> _Exercise directions_
According to the article on the US-led air strikes in Syria, on what date did IS seize Palmyra from government forces?

US-led raids on IS kill dozens in Syria

BEIRUT/BAGHDAD - A US-led coalition has carried out some of its heaviest air strikes yet on the Islamic State group’s de facto Syrian capital, killing more than 30 people, including six civilians. The strikes on Saturday night and Sunday morning also damaged infrastructure in Raqa city, the group’s bastion in northern Syria.
Elsewhere, regime forces backed by Lebanon’s Hezbollah advanced on the last rebel-held town in the Qalamun region by the Lebanese border. And fighting continued between government troops and two rebel coalitions seeking to capture territory from the regime in northern Aleppo city. In Raqa, the Syrian Observatory for Human Rights said at least 30 people had been killed in US-led coalition strikes late Saturday and early Sunday.
The dead included six civilians, among them a child, but the rest were IS fighters, the Britain-based monitor said. The US-led coalition said the strikes were some of its heaviest since it began carrying out raids against IS in Syria last September.
“The significant air strikes tonight were executed to deny Daesh (IS) the ability to move military capabilities throughout Syria and into Iraq,” spokesman Lieutenant Colonel Thomas Gilleran said in a coalition statement.
“This was one of the largest deliberate engagements we have conducted to date in Syria and it will have debilitating effects on Daesh’s ability to move from Raqa.”
Coalition forces “successfully engaged multiple targets” throughout Raqa, the statement said, destroying IS structures and transit routes. The strikes “have severely constricted terrorist freedom of movement,” it added. The raids came after IS released a video Saturday showing the execution of 25 Syrian soldiers in the ancient amphitheatre in the city of Palmyra.
The executions had been reported earlier, in the days after IS seized the town from government forces on May 21, but the video was the first evidence of the killings. The soldiers were shot in the head by boys and teenagers in military uniforms, with a large IS flag hung behind them on the amphitheatre’s stage.
Palmyra’s ancient ruins are listed as a UNESCO World Heritage Site and there has been concern that IS might seek to destroy the city’s heritage, as it has done elsewhere in Syria and Iraq.
In Syria’s Qalamun region, regime forces backed by fighters from the Lebanese Hezbollah movement advanced against rebels in an operation to capture the town of Zabadani. The town was one of the first to fall to the opposition in 2012, and is now the last major town in the Qalamun area near Damascus that remains in rebel hands. The Observatory said at least 14 regime forces and Hezbollah fighters had been killed in fighting for the town in the last 24 hours, along with at least 11 rebels.
The monitor said regime forces had pounded the city and its surroundings with dozens of aerial attacks, as well as rocket fire and heavy artillery in the last 48 hours.
In Aleppo, fighting continued between government forces and two rebel coalitions seeking to capture regime-held districts in the west of the city.
The Observatory said an assault by a grouping of Islamist fighters and Al-Qaeda affiliate Al-Nusra Front on the Zahra neighbourhood had largely failed, but that fighting on the outskirts of the district was ongoing.

> _Extracted information_

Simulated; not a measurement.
{"molecule": "CoOF2", "what": "The cross section and rate for the ionisation of difluorooxocobalt by electrons, with its polarisability, in the gas", "formula": "CoF2O", "about": "Each species is calculated as one molecule in vacuum, in its lowest form found. Molecules are chosen to fill series, and some have never been made.", "series": ["The ions of MOF2, in the gas", "The ions of Co(O)X2, in the gas", "The ions of CoOFₙ, in the gas"], "method": {"structure": "The lowest form found of the neutral, a quartet, from starts that the learned potential OrbMol-v2 proposed. It was relaxed in ωB97X-D3(BJ), in PySCF.", "cross_section": "The binary-encounter-Bethe (BEB) model of Kim and Rudd (Phys. Rev. A 50, 3954), a formula with no fitted constant, on the binding and kinetic energies of Hartree–Fock orbitals from PySCF 2.15.1. Those are in def2-TZVP. The highest level is moved to ωB97M-V's vertical ionisation energy, and the others keep Hartree–Fock's, which are often too deep. The rates depend strongly on those levels, so they're rougher than the peak. It's the total over all the ions that a collision gives, but leaves out excitation followed by autoionisation. Atoms beyond Ne have that basis uncontracted, and SBKJC core potentials, after Huo and Kim (Chem. Phys. Lett. 319, 576). Ionisation from those cores is left out. With a transition metal, Hartree–Fock can settle in another electronic state than DFT's, which wasn't tested for here. Where a repeat of such a molecule found another state, the peak moved by up to 14%.", "dipole_and_polarisability": "ωB97M-V without its VV10 term, in PySCF, with all electrons in x2c-TZVPPall and diffuse functions. The polarisability is the electronic part alone, from the dipole in small static fields."}, "checks_against_measurements": ["On 1 measured peak cross section of a transition metal's compound, BEB is off by 0.30 Å² (2.0%), but that is too few to judge.", "The rates, and the cross sections away from the peak, aren't checked.", "On 16 measured polarisabilities (of hydrides, halides, three metallocenes and OsO4), ωB97M-V is off by a mean of 0.31 Å³ (3.6%), which passes the limit of 6% that was set beforehand, as do its trends. It had no case like this one, so this counts as unchecked."], "doubts": ["Some of these results are doubtful; see the notes after them."], "vertical_ionisation_energy_eV": {"ωB97M-V": 12.53, "PBE0-D3(BJ)": 12.31, "r²SCAN-D4": 11.98, "B2GP-PLYP-D3(BJ)": 13.37, "CCSD(T)": 12.47}, "Hartree–Fock_orbitals_[binding_eV,kinetic_eV,electrons]": [[15.2, 74.9, 1, "moved to the ionisation energy"], [16.0, 107.2, 1], [16.2, 94.3, 1], [16.7, 102.8, 3], [17.0, 85.5, 3], [17.4, 80.8, 3], [17.6, 76.8, 1], [17.7, 84.6, 1], [18.7, 110.7, 1], [19.1, 86.0, 2], [21.7, 190.7, 2], [23.4, 205.8, 1], [24.3, 210.7, 2], [25.9, 213.5, 1], [34.3, 83.9, 1], [38.4, 86.8, 1], [42.1, 105.7, 4], [83.2, 115.0, 2], [85.3, 114.9, 1], [91.2, 117.0, 3], [127.9, 60.7, 1], [134.1, 61.4, 1], [562.2, 794.5, 2], [714.8, 1013.4, 4]], "BEB_cross_section_Å²": {"15 eV": 0.0559, "20 eV": 0.579, "30 eV": 2.19, "50 eV": 4.11, "70 eV": 5.0, "100 eV": 5.5, "200 eV": 5.31, "500 eV": 3.7, "1000 eV": 2.42}, "its_peak": {"eV": 127, "Å²": 5.59}, "BEB_rate_coefficient_for_Maxwellian_electrons_m³_per_s": {"kT = 2 eV": {"value": 1.2e-17, "with_the_methods'_highest_and_lowest_ionisation_energies": [9.8e-18, 1.5e-17]}, "kT = 3 eV": {"value": 2e-16, "with_the_methods'_highest_and_lowest_ionisation_energies": [1.8e-16, 2.2e-16]}, "kT = 5 eV": {"value": 2.4e-15, "with_the_methods'_highest_and_lowest_ionisation_energies": [2.3e-15, 2.5e-15]}, "kT = 10 eV": {"value": 2.1e-14, "with_the_methods'_highest_and_lowest_ionisation_energies": [2e-14, 2.1e-14]}}, "in_ωB97M-V": {"dipole_moment_D": 0.49, "mean_polarisability_Å³": 4.86}, "atoms_in_ωB97X-D3(BJ)_Å": "Co 0.000 0.000 0.000; O -0.390 0.684 -1.348; F -1.370 0.118 1.016; F 1.612 -0.541 -0.181", "notes_on_the_results": {"doubts": ["The double hybrid lies 0.84 eV outside the other functionals' range for the vertical ionisation energy. Either side may be wrong, as where one determinant describes a species badly."]}, "run_times": ["ωB97X-D3(BJ) relaxations of a neutral species, with its vibrations, and its single points in four functionals and with spin–orbit coupling, and its ions at that structure, its Hartree–Fock orbitals and its dipole in small fields, in PySCF (4 atoms): 1,061 s on 4 vCPUs (AMD EPYC)."]}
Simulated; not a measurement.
{"formula": "Gd2SBr2", "space_group": "R-3m", "property": "altermagnetism and spin splitting", "method": {"name": "r²SCAN+rVV10", "program": "dft", "known_error": "Its classing of a given order agreed with a second analysis for all 137 antiferromagnets in our tests, so it is as sure as the calculated order and structure."}, "notes": ["These values belong to the calculated collinear order, which may well not be the real one, and another order would have others.", "The remaining notes are on the crystal's structure and ground state.", "Without a U, r²SCAN+rVV10 can turn an insulating oxide or halide with moments into a metal."], "caution": "The crystal's structure or ground state is in some doubt; see the notes after the results.", "structure": {"cell": {"a": 3.983, "c": 29.143}, "sites": [["Gd", "6c", 0, 0, 0.3838], ["S", "3a", 0, 0, 0], ["Br", "6c", 0, 0, 0.2199]], "relaxed_in": "r²SCAN+rVV10", "starting_structure": "a calculated one from the Alexandria database"}, "values": {"is_altermagnet": false, "largest_spin_moment_within_a_sphere_μB": 7.04}, "ground_state": {"method": "r²SCAN+rVV10", "program": "dft", "energy_above_hull_meV_per_atom": 0, "magnetic_order": "antiferromagnetic"}, "notes_on_the_results": {"notes": ["In the calculated order, spins are opposed in 1/3 of the Gd–Gd pairs at 3.73 Å and in 2/3 at 3.98 Å. The real crystal's pattern can be another.", "It isn't an altermagnet, since a translation takes one spin's atoms to the other's, which makes the two spins' bands the same at every k-point. None of the orders that were searched is one.", "The remaining notes are on the crystal's structure and ground state.", "In its magnetic order, a distortion strains the crystal by up to 0.8% and shifts atoms by up to 0.01 Å, which is averaged out in the structure that is given.", "r²SCAN+rVV10 can choose the wrong magnetic order in a metal."]}}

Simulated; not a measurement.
{"title": "Ga in place of Al, by its depth in AlN(11-20)", "sort": "surface segregation", "process": "epitaxy on AlN from the vapour, or its doping, pretreatment or contamination", "equation": "Ga (deep) + Al (shallow) → Ga (shallow) + Al (deep)", "surface": "AlN(11-20): the unreconstructed a-plane. It is clean.", "series": [{"series": "surface segregation, as the face changes (dopant: Ga; its sublattice: cation sites; crystal: AlN; cover: none)", "what_changes": "the face", "here": "(11-20)"}, {"series": "surface segregation, as the dopant changes (its sublattice: cation sites; crystal: AlN; face: (11-20); cover: none)", "what_changes": "the dopant", "here": "Ga"}], "method": {"slab": "The slab has 8 atomic layers, and was built at the bulk's r²SCAN+rVV10 lattice constants. Its lowest layer is held, as is the underside's ending of H. The top's reconstruction and cover were chosen, and weren't tested against others. The dopant was relaxed from the lattice's sites. No other form, such as an interstitial, was searched for. For this record DFT relaxed all but the 32 held atoms of the slab's 144 (Al₆₃GaN₆₄H₁₆), in a periodic cell of 10.75 by 9.95 Å at 90° (1.07 nm²) that is 25 Å high. Any DFT that went into making the slab beforehand, as for its lattice constants, was done in our DFT code, another plane-wave PAW code.", "dft": "Plane-wave PAW DFT in VASP 6.6.1, with a cutoff of 500 eV, a 2×2 mesh of k-points shifted from Γ by 0.5 and 0.5 of a step, Gaussian smearing of 0.02 eV and a dipole correction. The PAW datasets are VASP's Al, Ga_d, H_GW and N_GW_new, whose projectors are applied in real space on slabs. Structures were converged on r²SCAN+rVV10's own forces, to 0.03 eV/Å unless a doubt says otherwise, by our optimiser, in which a learned potential only chooses the next point. Each energy is then a single point from a fresh start, with its total moment held at a whole number. Where a closed shell on a slab had orbitals that polarise easily, or a narrow gap, a start with opposed moments was tried too, and a triplet if that won, if the gap was narrow or, in r²SCAN+rVV10, if one atom had filled and empty levels close together. A molecule with a small gap was tried at other total moments. Other methods began from r²SCAN+rVV10's moments, and on a slab kept an open shell's total. The lowest state is given, and that search can miss a lower one. The values in HSE06-D3(BJ), rev-vdW-DF2 and RPBE are such single points on r²SCAN+rVV10's structures, and not those methods' own minima or saddles. RPBE has no dispersion term, so can put a state that dispersion binds, as it does a large adsorbed molecule, far too high. Short launches in RPBE start each run, seed its spins, and print the charges of r²SCAN+rVV10's orbitals, which they then hold still. Their energies and forces, of which VASP can warn, aren't used.", "search": "Each slab was relaxed by DFT from the built lattice, with no search for rebuilt forms, so a lower form may exist."}, "known_errors": ["This sort of step missed our check against measurements. Against 6 measured segregation enthalpies on Si(001) and Ge(001), r²SCAN+rVV10 was off by 0.29 eV on average (53% of their mean size), and too low in 4. On the same structures the error was 0.30 eV (53%) in HSE06-D3(BJ), 0.26 eV (47%) in rev-vdW-DF2, 0.28 eV (51%) in RPBE. Of 9 differences over 0.3 eV between those cases, r²SCAN+rVV10 had the right sign in 8, and was off by 0.39 eV (72%) on average. The references are all one laboratory's, from growth that may not have reached equilibrium, and no compound was checked. These checks, and any counts of repeated searches, are from calculations in our DFT code, another code. On our DFT code's structures for 81 cases, VASP's barriers and energies differed from that code's by a mean 0.016 eV in r²SCAN+rVV10 (1.4% of their mean size), by 0.009 eV or less in HSE06-D3(BJ) and RPBE (under 1%), and by 0.031 eV in rev-vdW-DF2 (3%). In the 38 quickest of 64 cases that were repeated whole, r²SCAN+rVV10's values differed by a median 0.013 eV (1%). But three of those searches ended with another path or site, and had values up to fourfold, or 1.5 eV, apart.", "In our DFT code, a finer k-mesh moved barriers and reaction energies by under 0.01 eV on average (under 1%), and by 0.17 eV at most.", "Segregation energies can depend more on the k-mesh than that average, where the dopant gives a carrier. For O and Si under GaN(10-10), and P and As under Si(001), finer meshes made r²SCAN+rVV10's values 0.03 to 0.09 eV less negative (3 to 66%). On that GaN face they also put the deep donor's spread-out electron below its trapped one, which the usual mesh favours. Two acceptors' values there moved by under 0.01 eV. Those tests were in our DFT code.", "Energies are electronic ones, extrapolated to no smearing, with no zero-point, thermal or entropy terms and no spin–orbit coupling. They hold for this slab and coverage, and the slab's size wasn't varied for this case."], "values": [{"quantity": "segregation energy to the top atomic layer", "definition": "The neutral slab's energy with the Ga atom there, less that with it in the fifth atomic layer, so it's negative where the shallower site is favoured. There is one Ga atom to 107 Å² of the face, so neither state is the dilute bulk's.", "eV": {"r²SCAN+rVV10": -0.29, "HSE06-D3(BJ)": -0.31, "rev-vdW-DF2": -0.34, "RPBE": -0.4}, "agreement": "The slab's 3 methods with dispersion agree on the sign, and span 0.05 eV, or 17% of r²SCAN+rVV10's value. RPBE, without dispersion, has the same sign as r²SCAN+rVV10."}, {"quantity": "segregation energy to the second atomic layer", "definition": "As for the value before, at this site.", "eV": {"r²SCAN+rVV10": 0.04, "HSE06-D3(BJ)": 0.04, "rev-vdW-DF2": 0.03, "RPBE": 0.01}, "agreement": "The slab's 3 methods with dispersion agree on the sign, and span 0.01 eV."}, {"quantity": "segregation energy to the third atomic layer", "definition": "As for the value before, at this site.", "eV": {"r²SCAN+rVV10": -0.03, "HSE06-D3(BJ)": -0.03, "rev-vdW-DF2": -0.03, "RPBE": -0.03}, "agreement": "The slab's 3 methods with dispersion agree on the sign, and span 0.00 eV."}, {"quantity": "segregation energy to the fourth atomic layer", "definition": "As for the value before, at this site.", "eV": {"r²SCAN+rVV10": 0.0, "HSE06-D3(BJ)": 0.01, "rev-vdW-DF2": 0.0, "RPBE": 0.0}, "agreement": "The slab's 3 methods with dispersion span 0.01 eV."}], "states": {"about": "All of these are r²SCAN+rVV10's, unless a key names another method. An atom's number is its place in the cell, and a bonded neighbour is any atom within about 1.3 times the sum of the covalent radii, which at a saddle can be a mere contact. A slab's gap and edges are those of the whole thin slab at its k-points, surface states and underside included, so they aren't the material's own. Those points omit Γ, so they can overstate even the slab's gap, and serve only to compare states. The dipole is the whole cell's, and is positive where its positive end is on top. Bader's charges are from VASP's smooth valence density, in basins that critic2 found, and in tests lay up to 0.23 e from those of our DFT code (about 6% of Si's, and 10% of H's). The grid alone can move an H's by 0.03 e.", "each": [{"state": "Ga in the top atomic layer", "formula": "Al₆₃GaN₆₄H₁₆", "forms_relaxed_by_dft": 1, "bonded_neighbours_Å": {"Ga10": "N12 1.84, N7 1.85, N24 1.92"}, "bader_charges_e": {"Ga10": 1.51}, "gap_eV": {"r²SCAN+rVV10": 3.93, "HSE06-D3(BJ)": 4.72}, "band_edges_from_the_vacuum_eV": {"r²SCAN+rVV10": {"highest_filled": -6.14, "lowest_empty": -2.21}, "HSE06-D3(BJ)": {"highest_filled": -6.64, "lowest_empty": -1.92}}, "dipole_e_Å": 0.72, "positions_Å": "N7 4.42 4.35 18.17; Ga10 6.10 5.10 18.00; N12 6.28 6.92 18.17; N24 7.18 4.38 16.58"}, {"state": "Ga in the second atomic layer", "formula": "Al₆₃GaN₆₄H₁₆", "forms_relaxed_by_dft": 1, "bonded_neighbours_Å": {"Ga22": "N4 1.91, N20 1.93, N24 1.95, N36 1.98"}, "bader_charges_e": {"Ga22": 1.6}, "gap_eV": {"r²SCAN+rVV10": 4.01, "HSE06-D3(BJ)": 4.74}, "band_edges_from_the_vacuum_eV": {"r²SCAN+rVV10": {"highest_filled": -6.11, "lowest_empty": -2.1}, "HSE06-D3(BJ)": {"highest_filled": -6.6, "lowest_empty": -1.86}}, "dipole_e_Å": 0.76, "positions_Å": "N4 6.26 1.85 18.22; N20 9.01 1.88 16.62; Ga22 7.18 2.49 16.67; N24 7.17 4.44 16.62; N36 6.26 1.89 15.02"}, {"state": "Ga in the third atomic layer", "formula": "Al₆₃GaN₆₄H₁₆", "forms_relaxed_by_dft": 1, "bonded_neighbours_Å": {"Ga42": "N56 1.93, N39 1.94, N44 1.95, N24 1.97"}, "bader_charges_e": {"Ga42": 1.59}, "gap_eV": {"r²SCAN+rVV10": 4.06, "HSE06-D3(BJ)": 4.79}, "band_edges_from_the_vacuum_eV": {"r²SCAN+rVV10": {"highest_filled": -6.13, "lowest_empty": -2.07}, "HSE06-D3(BJ)": {"highest_filled": -6.62, "lowest_empty": -1.83}}, "dipole_e_Å": 0.74, "positions_Å": "N24 7.19 4.38 16.66; N39 4.42 4.39 15.06; Ga42 6.26 5.00 15.04; N44 6.28 6.96 15.06; N56 7.19 4.38 13.46"}, {"state": "Ga in the fourth atomic layer", "formula": "Al₆₃GaN₆₄H₁₆", "forms_relaxed_by_dft": 1, "bonded_neighbours_Å": {"Ga54": "N36 1.93, N68 1.94, N52 1.94, N56 1.95"}, "bader_charges_e": {"Ga54": 1.6}, "gap_eV": {"r²SCAN+rVV10": 4.03, "HSE06-D3(BJ)": 4.75}, "band_edges_from_the_vacuum_eV": {"r²SCAN+rVV10": {"highest_filled": -6.1, "lowest_empty": -2.07}, "HSE06-D3(BJ)": {"highest_filled": -6.59, "lowest_empty": -1.83}}, "dipole_e_Å": 0.76, "positions_Å": "N36 6.26 1.90 15.11; N52 9.01 1.89 13.50; Ga54 7.17 2.51 13.51; N56 7.17 4.46 13.50; N68 6.25 1.89 11.92"}, {"state": "Ga in the fifth atomic layer", "formula": "Al₆₃GaN₆₄H₁₆", "forms_relaxed_by_dft": 1, "bonded_neighbours_Å": {"Ga74": "N88 1.94, N71 1.94, N56 1.94, N76 1.95"}, "bader_charges_e": {"Ga74": 1.6}, "gap_eV": {"r²SCAN+rVV10": 4.06, "HSE06-D3(BJ)": 4.79}, "band_edges_from_the_vacuum_eV": {"r²SCAN+rVV10": {"highest_filled": -6.13, "lowest_empty": -2.07}, "HSE06-D3(BJ)": {"highest_filled": -6.62, "lowest_empty": -1.83}}, "dipole_e_Å": 0.74, "positions_Å": "N56 7.19 4.38 13.54; N71 4.43 4.38 11.96; Ga74 6.27 5.00 11.95; N76 6.27 6.95 11.96; N88 7.18 4.38 10.35"}]}, "run_times": ["r²SCAN+rVV10 relaxation in VASP, with the learned potential PET-MAD choosing the steps, 5 runs (144 atoms): 733 to 1,638 s each on 32 vCPUs (AMD EPYC).", "r²SCAN+rVV10 single point in VASP, after a rough start in RPBE, 5 runs (144 atoms): 323 to 553 s each on 32 vCPUs (AMD EPYC, Intel Xeon).", "rev-vdW-DF2 single point in VASP, after a rough start in RPBE, 5 runs (144 atoms): 302 to 1,074 s each on 16 vCPUs (AMD EPYC).", "RPBE single point in VASP, after a rough start in RPBE, 5 runs (144 atoms): 299 to 534 s each on 16 vCPUs (AMD EPYC).", "HSE06-D3(BJ) single point in VASP, after a rough start in RPBE, 5 runs (144 atoms): 1,390 to 2,506 s each on 32 vCPUs (AMD EPYC)."]}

> _Task result_
May 21